**Task item:** According to the thread on canonical forms of matrices and quivers, what does a simultaneous row and column permutation amount to in terms of the graph?

**Provided text:**
____
Open Etn40ff opened 7 years ago
To compare matrices in the canonical form you can then just use hashes.
well, on the level of the graphs, the dig6 string is basically the (invertible) hash, though you might be right that an ordinary hash might be faster and also working. I will recheck...
Replying to @stumpc5:
@
Salvatore: canonical form is up to simultaneous row and column permutation, not up to row and column permutation! This canonical form in particular solves graph isomorphism (two graphs are isomorphic if and only if their canonical form adjacency matrices coincide, observe that a simultaneous row and column permutation is a relabelling of the vertices of the graph) and the later is implemented and highly optimized in sage.There is no chance to provide anything speedwise comparable directly on matrices without reimplementing the above algorithm, I did quite some tests when implementing it and the outcome was that graph canonical form is by far fastest available.
I think you misunderstood the algorithm I was suggesting: 3 would be applied to rows and columns of B simultaneously, not to the sorted vectors in 2.
In any case I think I was being stupid for other reasons: the algorithm proposed basically sorts vertices according to their in and out degrees (or actually some finer version of this where we keep track of how many arrows from distinct vertices are adjacent to each node). This is not enough information to distinguish any two quivers. The first example that comes to mind is a "figure 8 quiver" with one vertex of degree 4 (2 in and 2 out) and 4 vertices of degree 2 (1 in and 1 out). The algorithm I had in mind can't distinguish the case with a 3 cycle attached to a 5 cycle from the case of two 4 cycles glued together.
Sorry about the stupid remark.
Replying to @Etn40ff:
I think you misunderstood the algorithm I was suggesting: 3 would be applied to rows and columns of B simultaneously, not to the sorted vectors in 2.
Oh yes, I did, sorry. Anyway, highly optimized graph canonical form algorithms are hard to beat with an algorithm that in particular solves graph canonical form...
Stern but just :D
Since this is my day for random stupid ideas here is another. Can't we use CAIV to speed up the process? It is known that the exchange graph associated to any quiver with any choice of coefficients is a quotient of the exchange graph associated to the same quiver but with principal coefficients.
Can we just pretend we always have principal coefficients(by artificially adding them) and then perform mutations on the matrices only? Deciding if two seeds coincide is just a matter of comparing the associated lists of c-vectors (and this is fast). If we care about the up to equivalence case we can always check for graph isomorphisms in a second time.
I am basically proposing to replace code duplication and digraphs with possibly more mutations but performed much faster.
____
**Dataset content:**
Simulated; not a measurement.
{"formula": "Ag2ZnSnS4", "space_group": "I-42m", "property": "core-level shift in X-ray photoemission", "of": {"line": "Ag 3d", "reference": "silver, in space group 225"}, "method": {"name": "r²SCAN without spin–orbit coupling, with a core electron taken out of one atom in a supercell of 64 atoms, and the valence electrons relaxed (ΔSCF). Our own script subtracts the reference crystal's result", "program": "VASP 6.6.1, with our DFT code and pydefect 0.10.1 for a charged supercell's images", "known_error": "In our tests on 31 lines of mostly covalent crystals with a gap and no oxygen or halogen, it missed the measured shifts by 0.3 eV on average, usually too high, and by about 0.9 in diamond, AlN and ZnS, while in ionic oxides most shifts were about 1 eV too high."}, "notes": ["The hole leaves the supercell charged. The screening part includes a correction of +0.26 eV for its periodic images, with the electrons' permittivity of 6.8 to 7.1 that our DFT code gives in r²SCAN.", "Counted from the valence band's top, as the known error's measurements of such crystals are too, a shift tells as much of that top as of the atom's charge. Counted from the Fermi level, as most spectra are, the line would lie higher by up to that top's real distance from the conduction band. The top is r²SCAN's, whose error differs between kinds of state, so a small shift between two crystals with unlike tops may be the functional's.", "A positive shift is a higher binding energy than the reference's. The initial-state part is from the level's depth in the ground state, and the screening part is positive where the hole is screened less well than in the reference. Satellites, vibrations and surfaces are left out.", "The level's depth is from the crystal's own cell, and the screening part from two runs of the supercell with the same settings, with the hole and without. There the hole's atom is a species of its own, and the others may have softer PAW files.", "The reference was calculated at its measured structure.", "The remaining notes are on the crystal's structure and ground state.", "A real form can lie above another if it is made at high pressure or temperature. DFT can also misrank two forms, as r²SCAN puts rutile above anatase, and hcp Co above bcc.", "r²SCAN puts Cu's and Ag's filled d levels too high, so such a compound's gap is typically 0.6 to 1.1 eV too narrow, and can close."], "caution": "The crystal's structure or ground state is in some doubt; see the notes after the results.", "values": {"binding_energy_from_the_valence_band_top_eV": 367.41, "binding_energy_shift_eV": -0.89, "initial_state_part_eV": -1.8, "screening_part_eV": 0.91, "counted_from": "the valence band's top", "reference_counted_from": "the Fermi level"}, "structure": {"cell": {"a": 5.48, "c": 12.211}, "sites": [["Ag", "4d", 0, 0.5, 0.25], ["Zn", "2a", 0, 0, 0], ["Sn", "2b", 0, 0, 0.5], ["S", "8i", 0.2443, 0.2443, 0.1145]], "relaxed_in": "r²SCAN", "starting_structure": "a calculated one from the Materials Project"}, "ground_state": {"method": "r²SCAN", "program": "our DFT code", "energy_above_hull_meV_per_atom": 20, "magnetic_order": "none"}, "notes_on_the_results": {"notes": ["The remaining notes are on the crystal's structure and ground state.", "The crystal lies 20 meV per atom above another structure of this formula, one from Alexandria in space group I-4."]}, "run_times": {"this_property": ["Our DFT code, r²SCAN DFPT permittivity and Born charges with their ground state (8 atoms, 200 k-points, 960-point non-uniform k-mesh for the field's response in a reduced basis): 9.3 min on 16 vCPUs (AMD EPYC).", "pydefect, image-charge correction: 2 s on 4 vCPUs (Intel Xeon).", "Its runs, timed or not, include those on its reference."]}}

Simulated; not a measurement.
{"formula": "CaFe4O6", "space_group": "Cmcm", "property": "a calculation that gave no result", "of": {"calculation": "spin-polarised G₀W₀", "settings": {"start": "r²SCAN"}}, "method": {"name": "spin-polarised G₀W₀, for the crystal as relaxed in r²SCAN+U (U = 2.5 eV on Fe)", "program": "VASP 6.6.1"}, "notes": ["The remaining notes are on the crystal's structure and ground state.", "In our tests on oxides, the gap in r²SCAN with a U missed measured ones by 0.5 eV on average, and was about as often too wide as too narrow.", "r²SCAN+U can choose the wrong magnetic order, or give one to a crystal that really has none."], "caution": "The crystal's structure or ground state is in some doubt; see the notes after the results.", "structure": {"cell": {"a": 3.057, "b": 10.132, "c": 15.07}, "sites": [["Ca", "4c", 0, 0.163, 0.25], ["Fe", "8f", 0, 0.0905, 0.633], ["Fe", "8f", 0, 0.3609, 0.5439], ["O", "4a", 0, 0, 0], ["O", "4c", 0, 0.8326, 0.25], ["O", "8f", 0, 0.2888, 0.085], ["O", "8f", 0, 0.4591, 0.657]], "relaxed_in": "r²SCAN+U (U = 2.5 eV on Fe)", "starting_structure": "a measured one from the Crystallography Open Database"}, "ground_state": {"method": "r²SCAN+U", "program": "our DFT code", "energy_above_hull_meV_per_atom": 22, "magnetic_order": "antiferromagnetic"}, "notes_on_the_results": {"notes": ["In VASP the d electrons didn't stay in the orbitals that they fill in the ground state.", "The remaining notes are on the crystal's structure and ground state.", "The lowest calculated mixture of competing phases rests on the fitted energy of Fe, with which that metal's compounds are usually off by 0.1 eV for each of its atoms, and seldom by over 0.3. Alloys and other metal-rich compounds of Fe are left out in r²SCAN+U, and one of them might lower the mixture.", "In its magnetic order, a distortion shifts atoms by up to 0.02 Å, which is averaged out in the structure that is given."]}, "run_times": {"this_calculation": ["VASP, G₀W₀@r²SCAN quasiparticle energies with ground states in r²SCAN+U and r²SCAN (44 atoms, 3 k-points, 1,280 bands, 100 eV screening cutoff, spin-polarised): 45 min on 16 vCPUs (AMD EPYC)."]}}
____
**Expected answer:** It is a relabelling of the vertices of the graph.